What’s the problem with the tunnel? There’s very complex geology there, first of all where there was an accident, and also in the so-called ‘fourth zone’, where there’s a deep fault and the rock is fragmented into parts. There is a large column of water in this place that creates high pressure in the area. The fourth zone is very difficult to cut through manually, but Robbins’ boring machines can go through any rock formation.
— How do these machines work? After boring the tunnel, will the walls be cemented up?
— On difficult sections, a special drilling rig is used that bores through the rock and then immediately cements up the walls of the tunnel.
— So, the tunnel can be bored and lined at the same time?
— Yes, the machine drills and immediately cements and, afterwards, the places where there was water or bad soil are already like rock. By the way, in 1977, Robbins’ equipment was used to dig the service shaft, and it still works properly, though it’s quite large, more than five meters in diameter, like the Moscow metro.
— Why did you buy the boring machines rather than lease them.
— You can’t lease them. Each is specially manufactured for a specific project.
— How will the old and new tunnels align? Will you dig a separate service shaft?
— No. The distance between the service shaft and the existing tunnel ranges from 20 to 50 meters depending on the area. The distance will be approximately the same between the service shaft and the new tunnel. We plan to use the existing service shaft as an evacuation tunnel and make cross passages every 300 meters down the new tunnel. As the new tunnel will have a diameter of 10.3 meters, the drainage system can be installed directly inside, so the load on the service shaft won’t be increased.
— Do you have permission from RZD to work in its restricted areas?
— Yes, there’s an oral agreement. The legal documents are being prepared. The tunnel boring machines will arrive in ten months, so there’s time to formalize everything.
— What infrastructure will have to be created to start construction? And how much will it cost?
— To reduce costs and speed up construction, we will build a tubing plant right next to the tunnel. The equipment has already been ordered. The tubing will be manufactured and installed right behind the boring machine.

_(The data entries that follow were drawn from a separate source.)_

Simulation summary

optB88-vdW gives ordered Cd0.75Zn0.25Te [#121] a computed band gap of 0.76 eV.
HSE predicts that a neutral In-on-Sb antisite (site 2 of 2) in In4AsSb3 [P-1] (32-atom cell) has a density of states within about 0.4 eV of the Fermi level of 0.406 states/eV per atom.
HSE predicts that monoclinic Cu2GeS3 has a computed band gap of 1.35 eV. Experimentally, it has a band gap of 1.59 eV (exciton photoluminescence).
HSE06+D3(BJ) gives beta-TcCl3 (remark: doubtful) a computed smallest direct gap of 1.044 eV.
r²SCAN gives MgHf4InN2 [#187] a lattice constant a of 3.234 Å and a lattice constant c of 15.00 Å.
HSE gives Cu substituting for Zn in MgTl2ZnF6 [Fm-3m] (1 in 4) a computed gap between filled and empty levels of 2.907 eV, a net spin moment of the cell of 1 μB and a largest spin moment on one atom of 0.879 μB.
r²SCAN predicts that CsNaCuP [#11] has a shear modulus (Hill average) of 10.16 GPa, a Young's modulus (Hill average) of 26.24 GPa, a Poisson's ratio (Hill average) of 0.292, a longitudinal speed of sound in a polycrystal of 3.084 km/s, a transverse speed of sound in a polycrystal of 1.672 km/s and an elastic Debye temperature of 181.6 K.
DFT-LDA gives the (11-20) surface of Sc2SbSe [R-3m] (9.9 Å film) a computed band gap of 0.00 eV.
r²SCAN predicts that a SrLaPt2P2(11-20) slab [#164] (thickness t = 6.2 Å) has a density of states within about 0.2 eV of the Fermi level of 0.783 states/eV per atom.
DFT-LDA predicts that RhPS [#198] has a computed band gap of 1.44 eV.
MACE-MPA-0 (machine-learned potential) gives ordered Ta0.375Nb0.625Co [#8] a formation energy of -0.17 eV/atom.
r²SCAN gives a Li_Ni center (site 3 of 3) in Fe4Pt2Pd5Ni5 [#8] (20% Li-doped) a density of states within about 0.4 eV of the Fermi level of 0.606 states/eV per atom, a spin polarisation near the Fermi level of -56.15 %, a net spin moment of the cell of 18.5 μB and a largest spin moment on one atom of 3.365 μB.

Computed values

r2SCAN+rVV10 predicts that Mo(110) with adsorbed HCHO and no other surface species or termination layer (0.89 intact molecules per nm²) has a shortest C-Mo bond length between adsorbate and surface of 2.27 Å, a shortest O-Mo bond length between adsorbate and surface of 2.07 Å, a shortest H-Mo bond length between adsorbate and surface of 2.08 Å, a maximum change in C–O bond length upon adsorption of 0.234 Å and a maximum change in C–H bond length upon adsorption of 0.033 Å.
DFT results

the Cs2Ni(NO3)4(010) surface [P-1] (terminated by half a layer of O, with half a layer of O, half a layer of O, N, half a layer of O and N beneath, from the bulk band edges) was studied in r2SCAN+U, where its CBM depth below vacuum equals 3.8 eV.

DFT results

gaseous [InH2(vinyl)]2
functional: PBE0-D3(BJ)
shortest In–H bond distance between the central atom and a ligand: 1.709 Å
longest In-H bond length, centre to ligand: 1.968 Å
R(In-C), central atom-ligand: 2.130 Å
IAO charge on the central In: 0.62 e
Bader charge of the central In atom: 1.17 e
through-space distance between the two central atoms: 2.951 Å

gaseous InH3(CO)⁺, doublet, in loosely held pieces, cation of: carbonyltrihydridoindium
functional: ωB97X-D3(BJ)
minimum internuclear distance r_min(In–H): 1.665 Å
d(In–C): 2.607 Å

gaseous InH2F⁺, doublet, rearranged, cation of: fluorodihydridoindium
functional: ωB97X-D3(BJ)
minimum internuclear distance r_min(In–H): 1.784 Å
d(In–F): 2.497 Å

gaseous InH3(SMe2)⁺, doublet, in loosely held pieces, cation of: (dimethyl sulfide)trihydridoindium
functional: ωB97X-D3(BJ)
remark: DFT may falsely share the charge between the ion's pieces
minimum internuclear distance r_min(In–H): 1.697 Å
d(In–S): 3.722 Å

gaseous InH2(OMe)
functional: PBE0-D3(BJ)
shortest In–H bond distance between the central atom and a ligand: 1.704 Å
longest In-H bond length, centre to ligand: 1.714 Å
R(In-O), central atom-ligand: 1.988 Å
IAO charge on the central In: 0.85 e
Bader charge of the central In atom: 1.32 e

gaseous InH2(PH3)⁻, singlet, anion of: dihydrido(phosphine)indium
functional: ωB97X-D3(BJ)
distance from the In centre to the nearest ligand H atom: 1.882 Å
longest In(center)–H(ligand) distance: 1.921 Å
d(In–P): 2.887 Å
H–In–H angle: 92 °
θ_min(H–In–P): 62 °
largest H–In–P bond angle: 83 °

gaseous InH3(SMe2)
functional: PBE0-D3(BJ)
shortest In–H bond distance between the central atom and a ligand: 1.732 Å
longest In-H bond length, centre to ligand: 1.746 Å
R(In-S), central atom-ligand: 2.721 Å
IAO charge on the central In: 0.33 e
Bader charge of the central In atom: 1.07 e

— How will raw materials be delivered to the plant, given the heavy load on infrastructure?
— Crushed stone and sand will be extracted from two nearby sites. So, the tubing plant will be effective: only cement and steel reinforcement will need to be shipped in, but not in large quantities.
— When will you start building the tubing plant, and how much will it cost?
— So far, we can only build temporary structures, such as housing for rotational workers, and so on. The design for it should be ready in November, and then we can begin building it. The investment will be about 1 billion rubles.
— And you’ll also be developing your own port infrastructure for export on the other side of the tunnel?
— We are building ports in the Far East – Port Vera, as well as others. Their capacity will exceed 50 million tonnes. There are also other ports ready to handle our coal. But the problem is the same – how to get it there. Therefore, we set a goal for ourselves: in 2024, on the 50th anniversary of BAM, to open a tunnel that will ensure the transportation of our 50 million tonnes of coal.